Absolutely. They have to be products or they would be highly limited in their scalability. We are a for-profit business. Our revenue model is twofold. In the case of
microeducation, we will charge nominally for the program. However we will also sell advertising – which means we will play ads at the beginning and end of the program when people are waiting for the group to start and milling around before they leave.
In the case of our Classifieds, each of our borrowers can place a certain number of ads a year for free and after that they have to pay. The primary revenue however comes from large ads placed by companies seeking to access this audience. Circulation of course is free. It’s not very different from the way local newspapers work in the US.
Can you please elaborate on Mini-MBA certificate program?
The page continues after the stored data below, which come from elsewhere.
DFT results

Cu₂NiPbO₄ in P2/m, at the lattice parameters of Cu₂NiSnO₄ by PET-OMat-S (machine-learned potential) -> lowest optical phonon at the zone centre (negative if imaginary) 56.56 cm⁻¹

Computed values

Compound; Symmetry; System; Theory; Remark; Result
LaTaGe; P4/nmm; (100) surface, 8.1 Å film; DFT-HSE06; doubtful: it includes the strain energy of another functional's geometry; surface energy per unit area 1.55 J/m²
Ca2Cu4GaSi3; P-4m2; neutral vacant calcium site, 30-atom cell, μ_i = μ_i(pure element); mBEEF; doubtful: it includes the strain energy of another functional's geometry; formation enthalpy 3.61 eV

First-principles data

When the (11-20) surface plane of rhombohedral Zn4S3Te (R3m, #160) (5.9 Å thick film) is calculated with MACE-MPA-0 (machine-learned potential), the surface energy γ is 0.31 J m-2.

When orthorhombic strontium scandate (Cmcm, #63) is calculated with r²SCAN, the a-axis length is 3.179 Å, the b-axis length is 10.45 Å and the c lattice constant is 10.60 Å.

We ran HISS on neutral Pd_Pt in hexagonal Pt2Pd7 (P-62m, #189) (27-site supercell) and found that its DOS within ~0.4 eV of E_F is 1.117 states/eV per atom.

When hexagonal TiVInC (P6_3mc, #186) is calculated with MACE-MPA-0 (machine-learned potential) (remark: without LO-TO splitting), the top zone-centre optical mode is 534 cm⁻¹.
Computed values

Formula, Symmetry, Method, Bulk modulus [GPa]
Mg₅Pt₂, "Ibam, No. 72", r2SCAN meta-GGA, 81
Ni2IrTe6, C2/m, r²SCAN+rVV10, 55
Y₃ZnAl₂, "P4/mmm, No. 123", r2SCAN meta-GGA, 66
ordered HfAs₀.₅P₀.₅, "P6₃/mmc, No. 194", r2SCAN meta-GGA, 145
MnNiZnGa, "F-43m, No. 216", r2SCAN meta-GGA, 133
VNi₆Pt₂, "C2/m, No. 12", r2SCAN meta-GGA, 227
RuOF, "P4₂/m, No. 84", r2SCAN meta-GGA, 178
KNdTe₂, "R-3m, No. 166", r²SCAN+rVV10, 30
Sc₂Pd₉Cu, "P4/mmm, No. 123", r2SCAN meta-GGA, 164
Nb₂P, "Pmma, No. 51", r2SCAN meta-GGA, 211
MnCoIrGa, "F-43m, No. 216", r2SCAN meta-GGA, 188
CrSi (chromium monosilicide), "P4/nmm, No. 129", r2SCAN meta-GGA, 229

DFT results

tetragonal CuNa5O2Te (P4/mmm) was studied in mTASK, where its calculated E_gap equals 3.3 eV.

In experiments on AgAlTe2 (I-42d), the band gap is 2.3 eV. rhombohedral AgAlTe2 (R-3m) was studied in r2SCAN meta-GGA, where its calculated E_gap equals 0.0 eV.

The mini MBA is the first of our microeducation programs and I’m very excited about it. It’s easily scalable since to run it only requires someone who knows how to turn on and off a DVD player. The business messages are very contextual and well developed and are the result of many years of research by Madhu Viswanathan at the University of Illinois at Urbana Champaign profiling subsistence marketplace entrepreneurs.
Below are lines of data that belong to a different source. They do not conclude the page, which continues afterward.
HgGeBr6, two-dimensional crystal
functional: DFT-PBEsol
ionisation energy: 6.77 eV

HfS2, sheet, +4% uniaxial strain along a shortest lattice vector, other dimensions held
functional: DFT-PBEsol
ionisation energy: 6.34 eV

HfSn3S8, two-dimensional crystal
functional: DFT-PBEsol
ionisation energy: 6.57 eV

platinum diselenide, two-dimensional crystal, +4.8% biaxial strain in its plane
functional: DFT-HSE06
remark: doubtful: the k-points may have missed a band edge, or a crossing of bands
ionisation energy: 6.12 eV

GeP, sheet, -1.2% biaxial strain in its plane
functional: DFT-PBEsol
ionisation energy: 5.56 eV

Sn2NBr, two-dimensional crystal
functional: DFT-r2SCAN
ionisation energy: 5.40 eV

CrGaS2Cl2, two-dimensional crystal
functional: RPBE
remark: doubtful
ionisation energy: 6.43 eV

WMoSeS2Te, two-dimensional crystal
functional: DFT-PBE
remark: doubtful
ionisation energy: 5.78 eV

MoSeTe, sheet
functional: DFT-r2SCAN
remark: doubtful
ionisation energy: 4.96 eV

GeSe, sheet
functional: DFT-PBEsol
ionisation energy: 4.31 eV

SnSb2Te4, two-dimensional crystal, +1.5% biaxial strain in its plane
functional: DFT (LDA)
ionisation energy: 5.04 eV

Hf3ZrSe8, two-dimensional crystal, +6% uniaxial strain along a shortest lattice vector, other dimensions held
functional: HSE03
ionisation energy: 6.13 eV

lead sulfide, two-dimensional crystal
functional: DFT-r2SCAN
ionisation energy: 4.53 eV

CdSeMoO6, two-dimensional crystal, -3% biaxial strain in its plane
functional: DFT (LDA)
ionisation energy: 8.79 eV

In4Se3S, two-dimensional crystal
functional: DFT (LDA)
remark: doubtful
ionisation energy: 6.20 eV

WMoSe4, two-dimensional crystal
functional: DFT-r2SCAN
ionisation energy: 5.22 eV

NiClI, two-dimensional crystal, +2.4% biaxial strain in its plane
functional: rSCAN
remark: doubtful
ionisation energy: 5.53 eV

Ga2SeS, two-dimensional crystal
functional: DFT-PBE
ionisation energy: 5.98 eV

indium monosulfide, two-dimensional crystal, +0.5% biaxial strain in its plane
functional: DFT-PBE
ionisation energy: 5.75 eV

SnZnO2, two-dimensional crystal
functional: DFT-PBE
remark: doubtful
ionisation energy: 6.41 eV

Ge2PBr, two-dimensional crystal, +1% biaxial strain in its plane
functional: DFT (LDA)
ionisation energy: 5.81 eV

molybdenum diselenide, two-dimensional crystal
functional: PBE0@PBE
ionisation energy: 5.79 eV

InTe, sheet, +1% biaxial strain in its plane
functional: HSE03
ionisation energy: 5.68 eV

Ge5SiP6, two-dimensional crystal, +4.8% biaxial strain in its plane
functional: HSE06+D3(BJ)
ionisation energy: 5.99 eV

Computed values

[optB88-vdW] orthorhombic La2NiPd3As4 in C222, orthorhombic (remark: doubtful: it includes the strain energy of another functional's geometry): mixing enthalpy with respect to I4/mmm LaNi2As2 and I4/mmm LaPd2As2 = 13.09 meV/atom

Simulation summary

crystal, space group, system, method, remark, result, experiment
In2BSbAs2, Imm2, -1% uniaxial strain along [100], DFT-PBEsol, -, "density of states within about 0.2 eV of the Fermi level 0.159 states/eV per atom; energy relative to the unstrained cell 0.512 meV/atom; uniaxial stress, positive in tension -0.530 GPa", -
MgTi₂O₄, Fd3̄m, -3.6% equibiaxial strain in (111), SOGGA, -, "density of states within about 0.4 eV of the Fermi level 0.563 states/eV per atom; energy relative to the unstrained cell 24.02 meV/atom; mean in-plane stress, positive in tension -9.768 GPa", -
FeCo₅Ga₂, I4/mmm, uniaxially strained by -1% along [100], DFT-PBEsol, -, "density of states within about 0.2 eV of the Fermi level 0.891 states/eV per atom; spin polarisation near the Fermi level -55.52 %; largest spin moment on one atom 2.679 μB; energy relative to the unstrained cell 0.666 meV/atom; uniaxial stress, positive in tension -1.846 GPa", -
CdGe₂O₅, P1̄, -, DFT (r2SCAN), doubtful, hole mass (harmonic mean over directions) 4.129 m_e, -
COS, R3m, +1% equibiaxial strain in (101̄0), rVV10, doubtful, hole mass (harmonic mean over directions) 3.401 m_e, -
rhombohedral LaCuO₃, -, -, DFT (r2SCAN), -, volume 11.5 Å³ per atom, volume = 11.54 Å³/atom (diffraction)
ScTiHf₂Pd₁₂, I4/mmm, "uniaxially strained by -1.5% along [100], zero transverse strain", DFT (r2SCAN), -, calculated band gap 0.00 eV, -
ZnSnO₃, R32, -, hybrid DFT (HSE06), -, calculated band gap 3.11 eV, ZnSnO3 (phase not stated): band gap = 3.5 eV (1e+20 carriers per cm³)
Hf2VPt, P4/mmm, -, DFT-PBEsol, -, volume 17.3 Å³ per atom, -
InGaS3, R3m, -, rev-vdW-DF2, -, volume 20.7 Å³ per atom, -
Hf₃Zr₆Ti₃Fe₂Se₄, P31m, at a pressure of 6 GPa, CHGNet 0.3.0 (machine-learned potential), -, volume 17.8 Å³ per atom, -
MgCr3VTe8, R3m, -, optB88-vdW, -, density of states within about 0.4 eV of the Fermi level 0.392 states/eV per atom; spin polarisation near the Fermi level 57.95 %; largest spin moment on one atom 2.967 μB, -
MnTe₂, Cmce, +1.6% equibiaxial strain in (001), v2-sregTM, -, calculated band gap 0.00 eV, -
TaNiGa₂, P4/mmm, -, AM05, -, volume 14.0 Å³ per atom, -
Na2Sc2As2O, I4/mmm, +2.4% uniaxial strain along [001], DFT-PBEsol, -, volume 20.0 Å³ per atom, -
Cs₂ZnGeSe₄, P4/nbm, -, DFT-PBEsol, -, energy of formation -0.78 eV per atom, -
Nb5MnRh4, P4/mmm, -, DFT (r2SCAN), -, density of states within about 0.2 eV of the Fermi level 0.746 states/eV per atom, -
VB₂F₈, C2/m, -, HSE06+D3(BJ), -, net moment 0.27 μB per atom, -
NaAgGa₂Se₄, I4̄2m, -, DFT-PBEsol, -, energy of formation -0.57 eV per atom, -
HfTiNi₂Ge₄, P4mm, -, DFT-PBEsol, without LO-TO splitting, top optical phonon 274 cm⁻¹, -
Hf₂FeCo₆, C2/m, +3% equibiaxial strain in (010), mBEEF, -, density of states within about 0.2 eV of the Fermi level 0.732 states/eV per atom; spin polarisation near the Fermi level -33.54 %; largest spin moment on one atom 2.431 μB, -
NaLiScSbS₄, P2/m, -, PET-OMAD-S (machine-learned potential), -, volume 19.8 Å³ per atom, -
HfPdAu6, C2/m, C2/m order with 83% unlike pairs, DFT-PBEsol, -, density of states within about 0.4 eV of the Fermi level 0.450 states/eV per atom; energy relative to the C2/m order with 50% unlike pairs 24.60 meV/atom, -
BaZrSe₃, I4/mcm, -, hybrid DFT (HSE06), doubtful: two programs disagree under PBEsol, shear modulus (Hill average) 26.74 GPa; Young's modulus (Hill average) 70.35 GPa; elastic constant C44 16.87 GPa; Poisson's ratio (Hill average) 0.316; longitudinal speed of sound in a polycrystal 4.251 km/s; transverse speed of sound in a polycrystal 2.207 km/s, -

This program has taken over two years to develop. The goal was to take Madhu’s teaching and adapt them to the digital medium in a way that creates emotional context around the teaching messages so that the audience relates better to them and remembers them more easily. That’s how the idea of the film evolved. The movie Shakti Pirakkudhu (Shakti Rising in English) was developed with the intent of creating a realistic role model that would be the thread through the program. A lot of effort went into cleverly weaving the business messages into the script and a lot of footage was shot that was for the mini-MBA that didn’t make it into the film.
Given that participation is a very important element of learning, another aspect that’s been built into the program are opportunities for the class to interact among each other meaningfully. In the absence of a live teacher this has to be done very cleverly so that the class doesn’t just skip the participation sections. A great deal of time went into observing the way the audience reacted to the screen until a way was found to ensure that it guided self-regulated discussion in the classroom.
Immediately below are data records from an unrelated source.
Simulation summary

180° domain wall on the (10-10) plane in wurtzite CuI, the zigzag inversion boundary IDB*, at +3% biaxial strain across the polar axis; r²SCAN+rVV10 (remark: this method missed its lab check); interfacial expansion normal to the DW: -9 pm
180° domain wall on the (31-40) plane in wurtzite GaN, an IDB* with a kink every 3½ cells, whose step moves those kinks, at -2% biaxial strain across the polar axis; r²SCAN+rVV10 (remark: this method missed its lab check); interfacial expansion normal to the DW: 5 pm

First-principles data

* hexagonal As2Ba3Ca3P4 in P-62m, No. 189, gallium at the arsenic position, 1 in 6: DFT-HSE06 lattice parameter a 8.076 angstrom, cell parameter along the c axis 6.308 angstrom, mean nearest-neighbor distance d_NN of the dopant site 2.605 angstrom, relative change in mean atomic volume 0.596 %
* tetragonal Nb2O6Ta(001) surface in P4_2/mnm, No. 136, 8.7 Å film: DFT-r2SCAN E_vac − E_F 3.20 eV
* monoclinic C6Hf2Nb3Ti(100) surface in C2/m, No. 12, 9.5 Å film: DFT-HSE06 (remark: doubtful) density of states within about 0.2 eV of the Fermi energy 0.355 states/eV per atom
* TiPt9Pd2 in P4/mmm, Ni substituting for Pd, 1 in 4: DFT-PBEsol substitution energy E_sub 0.04 eV
* Ca2Mg10Al3Ga in C2: DFT-PBEsol formation energy from the elements -0.07 eV/atom
* Zr2Ti2CrN5 in I4/mmm, neutral N vacancy (next to 1 Cr, 1 Ti and 4 Zr), 50-atom cell: r2SCAN+rVV10 density of states within about 0.4 eV of the Fermi energy 0.366 states/eV per atom, spin polarization around the Fermi energy 5.41 %, total spin moment m_s of the cell 14.73 Bohr magnetons, maximum site-projected spin moment 2.819 Bohr magnetons
* tetragonal AuRuTa in I4mm, No. 107, gallium at the gold position, 1 in 9: TPSS (remark: doubtful: it includes the strain energy of another functional's geometry) substitution energy E_sub -0.74 eV
* monoclinic In2S2Se in C2/c, No. 15, mercury at the indium position, 1 in 12: DFT-r2SCAN substitution energy E_sub 2.51 eV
Calculations on Mg2AgAlTe4 (space group I-42m) with revM06 yield a calculated widest band gap in the vicinity of the Fermi level of 4.316 eV and a calculated HOMO-LUMO gap of 4.316 eV. With LDA, we obtain for a neutral vacancy on the molybdenum sublattice in MoCuAl2 (space group Cmmm) (simulation box of 32 atoms) an average DOS within approximately ±0.4 eV of the Fermi level of 0.370 states/eV per atom. With r2SCAN+D3(BJ), we obtain for a neutral As vacancy (site 1 of 3) in TeAs2 (space group P-3m1) (63-atom cell, Te-rich) (remark: doubtful) a formation energy of 1.4 eV. Calculations on germanium incorporated on the aluminum sublattice (site 1 of 5) in Ti3Ru8Al5 (space group I4mm) (1 of 10 replaced) with r2SCAN yield an energy of substitution of 0.3 eV. Calculations on a neutral nitrogen-on-carbon antisite defect in Nb3CN2 (space group R32) (simulation box of 48 atoms) with HSE06 yield an average DOS within approximately ±0.4 eV of the Fermi level of 0.284 states/eV per atom. With LDA, we obtain for SrIrSi(100) (space group P4/nmm) (d_slab = 12.2 Å) a work function φ of 3.4 eV. Calculations on the (0001) surface of Fe3Si (space group P63/mmc) (6.1 Å film) with SevenNet-0 (machine-learned potential) yield an E_surf of 1.8 J m-2. Calculations on Rb4CuAu3O8 (space group Cm) with MACE-MPA-0 (machine-learned potential) yield a polycrystalline shear wave velocity of 1.622 km/s and a θD from the mean sound velocity of 191.4 K. With AM05, we obtain for CdHg4Se2Te3(100) (space group I-4m2) (d_slab = 9.0 Å) a calculated lowest direct bandgap of 0.939 eV. With r2SCAN+rVV10, we obtain for dimolybdenum carbide (space group P-31m) an average DOS within approximately ±0.4 eV of the Fermi level of 0.628 states/eV per atom. Calculations on the (001) surface of NpN (space group Fm-3m) (19.2 Å film) with LDA yield a work function φ of 2.8 eV. Calculations on the (100) surface of In4AlP4As (space group I-4m2) (8.3 Å film) with optPBE-vdW yield an EA of 4.1 eV.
Sn3Ga16Zn5SbAs23(10-1) in P1 by r²SCAN -> E_surf 0.84 J/m2
ordered Ge0.125Si0.875C in R3m by r²SCAN -> ΔE_f -0.14 eV/atom
BaCe4O6 in Cmcm by PBEsol (remark: the magnetic order is undecided) -> site magnetic moment (max.) 0.26 Bohr magnetons, saturation magnetic polarisation J_s 0.00 T, modulus of the electron spin polarization P(E_F) 0.00 %, magnetic energy difference ΔE = E_other − E_FM (lowest-energy other order) -1 meV per magnetic atom
CuBiF8 in P-1, no spin by HSE06+D3 -> theoretical minimum vertical gap between the valence and conduction bands 3.09 eV, D_calc 4.99 g cm⁻³
NbMgTl3K8O3F12 in I4mm by r²SCAN -> ΔE_f -2.76 eV/atom
RuTc2V2Ti in Cmmm by r²SCAN -> average vacancy-set energy 3.02 eV
Ga2Ta2ZrC2 in P6_3/mmc by r²SCAN -> shear modulus μ 106 GPa, Young modulus 264 GPa
triclinic copper tungstate in P-1 by r²SCAN+U -> ΔE_f -1.74 eV/atom; vs measured: formation enthalpy = -1105 kJ/mol (298 K)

Task: estimate the r²SCAN result for tetragonal Os5Sn2Si [I4/mmm, No. 139].
Answer: mean atomic volume 15.4 Å3/atom

Task: estimate the rVV10 result for triclinic C7H6N4Te3 [P-1, No. 2].
Answer: mean atomic volume 14.4 Å3/atom

Q: What does MEAM (force field) give for Cr3FeCo4 [I4/mmm] (+3% biaxial strain in the (001) plane) (remark: doubtful: it relaxed to a cell whose proportions differ from the given one's by over 8%)?
A: The mean atomic volume is 11.3 Å3/atom.

Task: estimate the HSE result for MgCd6S7 [R3m] (-0.75% biaxial strain in the (0001) plane).
Answer: mean atomic volume 24.9 Å3/atom

Q: What does r²SCAN give for monoclinic Rh4Ni3 [Cm, No. 8] (at a pressure of 7.5 GPa)?
A: The mean atomic volume is 12.2 Å3/atom.

Task: estimate the r²SCAN result for cubic La3Au3Bi4 [I-43d, No. 220].
Answer: mean atomic volume 28.1 Å3/atom

Task: estimate the HSE result for BaAu5 [P6/mmm].
Answer: mean atomic volume 23.5 Å3/atom
Experiment gives BaAu5 (P6/mmm) a volume of 21.23 Å³/atom (diffraction).

Q: What does r²SCAN give for hexagonal AuCu2Sn3 [P6_3/mmc, No. 194]?
A: The mean atomic volume is 20.0 Å3/atom.

Q: What does PET-MAD-S 1.6 (machine-learned potential) give for tetragonal SrB2S4 [I4/m, No. 87]?
A: The mean atomic volume is 19.6 Å3/atom.
Experiment gives SrB2S4 (R-3) a volume of 21.93 Å³/atom (diffraction).

Task: estimate the PET-OMAD-S (machine-learned potential) result for trigonal In2Al4P5Sb [P3m1, No. 156].
Answer: mean atomic volume 23.3 Å3/atom

Q: What does GGA-PBEsol give for tetragonal ScHfRuIn [P4mm, No. 99]?
A: The mean atomic volume is 18.8 Å3/atom.

Q: What does LDA give for hexagonal NaBeAs [P6_3/mmc, No. 194]?
A: The mean atomic volume is 17.7 Å3/atom.
In experiments on it, the volume is 18.85 Å³/atom (diffraction).

Task: estimate the SevenNet-l3i5 (machine-learned potential) result for trigonal GaB5P6 [P3m1, No. 156] ((10-10) biaxial strain, ε = -1.5%).
Answer: mean atomic volume 12.6 Å3/atom

Task: estimate the HISS result for rhombohedral Sc4AgNi2Cd [R-3m, No. 166].
Answer: mean atomic volume 18.4 Å3/atom

Task: estimate the BEEF-vdW result for tetragonal RuPt3 [P4/nmm, No. 129] (at a pressure of 10 GPa).
Answer: mean atomic volume 14.8 Å3/atom

Task: estimate the SevenNet-0 (machine-learned potential) result for Mn5Co [Amm2].
Answer: mean atomic volume 10.9 Å3/atom

Task: estimate the r²SCAN result for tetragonal Mn14VCo [P4/mmm, No. 123].
Answer: mean atomic volume 10.6 Å3/atom

Task: estimate the vdW-DF-cx result for monoclinic Au4Ag2Bi3 [C2/m, No. 12].
Answer: mean atomic volume 21.8 Å3/atom

Task: estimate the HSE06+D3 result for monoclinic C4H10N4Se2 [P2_1/c, No. 14].
Answer: mean atomic volume 10.5 Å3/atom

Task: estimate the r²SCAN result for monoclinic ordered Co3Al2.5Ga1.5 [Pm, No. 6] (Pm ordering, 58% unlike pairs).
Answer: mean atomic volume 12.7 Å3/atom

Q: What does PET-OMat-S (machine-learned potential) give for LuAu2 [P6/mmm]?
A: The mean atomic volume is 21.1 Å3/atom.

Task: estimate the HSE result for tetragonal RbAgHgTe2 [I-4m2, No. 119].
Answer: mean atomic volume 33.2 Å3/atom

Q: What does PBE0 give for orthorhombic Sc2S2Se [Immm, No. 71]?
A: The mean atomic volume is 22.8 Å3/atom.

Q: What does LDA give for Pb2WTiO6 [C2/m]?
A: The mean atomic volume is 12.1 Å3/atom.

We’ve had a fantastic and creative team, Srivatsa Marthi and Anand Balagopal from Madura, Madhu Viswanathan, Gajendiran and Venkatesh from Marketplace Literacy Project and Usha Rajeswari from Prakrithi JIVA Media.
Your website mentions that “[Madura Micro Finance has] the highest cost efficiency worldwide, which allows us to deliver a range of financial products profitably at the lowest rates on the market.”. How do you achieve your cost efficiency and how does it tell upon the interest rates at which you lend? What is your typical interest rate?
Madura’s average lending rate is between 19% and 20% on a diminishing balance with no other fees. The industry range is 28% to 40%. This is possible because we have the proud distinction of having the highest operational efficiency worldwide at about 4%. The next best in the industry is upwards of 7%. The biggest reason is that we don’t employ full time staff to go door to door for weekly collections as is the industry practice. Rather we have a monthly repayment model and use women who were former borrowers to facilitate group meetings and compensate them based on the number of meetings they facilitate. It’s a variable pay model that doesn’t have any fixed overhead. The group members collect the dues at the group meeting and three representatives come to the nearest branch office to remit the money on behalf of the group. Other factors that contribute are high customer and employee retention and an organization-wide culture of cost prudence.